By Andy Beaubien, BPR
One of the hottest topics in media circles these days is the amount of time that an average individual consumes media each day. Various studies show that the total amount of daily media consumption has levelled out in recent years. In other words, the consumer has simply run out of time for media.
Twenty years ago, this would not have seemed like a big problem for radio broadcasters. In those days, our share of media consumption was most commonly divided into three basic categories – TV, radio and print. Today’s media consumption choices have expanded exponentially. In addition to TV, radio and print, the list now includes Internet surfing, podcasts, audio and video streaming services, blogs, interactive services such Twitter and You Tube. Radio is forced to fight with all these media options for every minute of available consumer time.
Radio now finds itself in a battle to simply sustain the amount of radio listening it once had. The idea of increasing time spent listening to radio (or to a particular radio station) is almost a thing of the past. What can radio broadcasters do to stay top of mind with media users? Perhaps the most obvious answer to this question is to take listening and listeners from other broadcast stations in the market. We have been doing this for decades and some of us are better at it than others. Nevertheless, increasing reach and market share has never been more important. The survival of a 10th ranked station in a 10 station market is now more difficult than ever.
Another option for radio is to quit ignoring the reality of diverse media platforms and to embrace the idea that the only thing that we do differently from other media outlets is broadcast our audio programs on the FM and AM bands. It is time that we realize that our experience and expertise in producing high quality audio programs gives us a great advantage in the competitive media world.

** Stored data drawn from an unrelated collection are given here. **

Calculated properties

monoclinic cadmium tin oxide (CdSnO2) [Pm] / PBE+D3(BJ) / calculated density: 6.390 g/cm^3 / mean nearest-neighbour distance: 2.140 Å / lattice parameter along the a axis: 5.098 Å / lattice parameter b: 3.487 Å / cell length c: 11.55 Å / lattice angle β of the conventional cell: 92.21 deg
tetragonal chromium tantalum nitride (CrTaN2) [P4/mmm], FM state / TPSS / magnetic moment: 0.59 μB per atom
hexagonal tungsten digermanide [P6222] / SevenNet-0 (machine-learned potential) / average volume per atom: 15.4 Å³/atom
monoclinic SnSi2O6 [C2], ε_biax = +2.4% in the (100) plane / PBEsol (remark: doubtful) / orientationally averaged effective hole mass (harmonic average): 3.464 m_0
gaspéite (nickel(II) carbonate) / LAK / computed band gap E_g: 3.34 eV
B3 aluminium antimonide, ε_biax = -1.5% in the (001) plane / PBEsol / elastic strain energy: 3.367 meV per atom / half-trace of the in-plane stress tensor (compression negative): -1.284 GPa
α-cobalt sulphate, under 1.5 GPa / PBE / highest spin moment of any atom: 2.488 Bohr magnetons [expt.: CoSO4 (CrVO4 type, Cmcm) at ambient pressure: ordered moment = 3.3 μB (for Co)]
rhombohedral indium gallium aluminum nitride (In2GaAl2N5) [R3m] / LDA / formation energy: -0.85 eV per atom
monoclinic zirconium platinum sulfide (ZrPtS4) [C2/m], ε_biax = +1.5% in the (100) plane / optB88-vdW / average volume per atom: 21.3 Å³/atom
Cd2SnMgO4 [Pmm2] / PET-MAD-S 1.6 (machine-learned potential) / average volume per atom: 15.6 Å³/atom
trigonal indium gallium arsenide (In2GaAs3) [P3m1], (0001)-plane biaxial strain: +4.5%, cell clamped out of plane / PET-OMat-S+D3(BJ) (machine-learned potential) (remark: without LO-TO splitting) / highest phonon wavenumber at q = 0 (without LO–TO splitting): 226 cm^-1
tetragonal gallium aluminum antimonide (GaAlSb2) [P-4m2], ε_biax = -3% in the (001) plane / LDA / computed band gap E_g: 0.18 eV
tetragonal cesium mercury arsenide (CsHg4As3) [P4/mmm] / LAK / D(E) averaged from about 0.2 eV below to about 0.2 eV above E_F: 0.300 states/eV per atom
AsVSe4 [P-6m2] / PBE+D3(BJ) (remark: doubtful) / Fermi-level density of states: 0.288 states/eV per atom
Fe3Au [Pm-3m] / PBEsol / D(E) averaged from about 0.2 eV below to about 0.2 eV above E_F: 0.933 states/eV per atom / near-E_F spin polarization: -66.38 % / Voigt–Reuss–Hill shear modulus: 79.74 GPa / E_Hill: 211.5 GPa / elastic stiffness c11: 259.0 GPa / elastic stiffness c12: 174.7 GPa
orthorhombic intermetallic Pd3Cu [Pmmm] / EAM (force field) / bulk modulus: 179 GPa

Radio station websites are no longer afterthoughts or part-time projects but rather our gateway to reaching a far wider audience than radio broadcasting can offer. Blogs and other interactive programs offer us a more efficient and effective way of communicating interactively with the market than ever before. Even in less developed markets, listening to radio via the Internet is shifting radio consumption away from broadcast media (FM and AM) to listening on station websites and radio aggregators.
Last but not least, podcasts are rapidly growing in popularity. In the US, over 50% of media consumers now claim to be podcast listeners. The range and variety of podcasts is truly extraordinary. Virtually every topic imaginable now has its own podcasts. Everything from politics to religion, sex, home improvement, personal relationships, science and history now has podcasts devoted to these topics.
If your station is not playing an active part in Internet-based media resources, the only question that remains is “Why not?”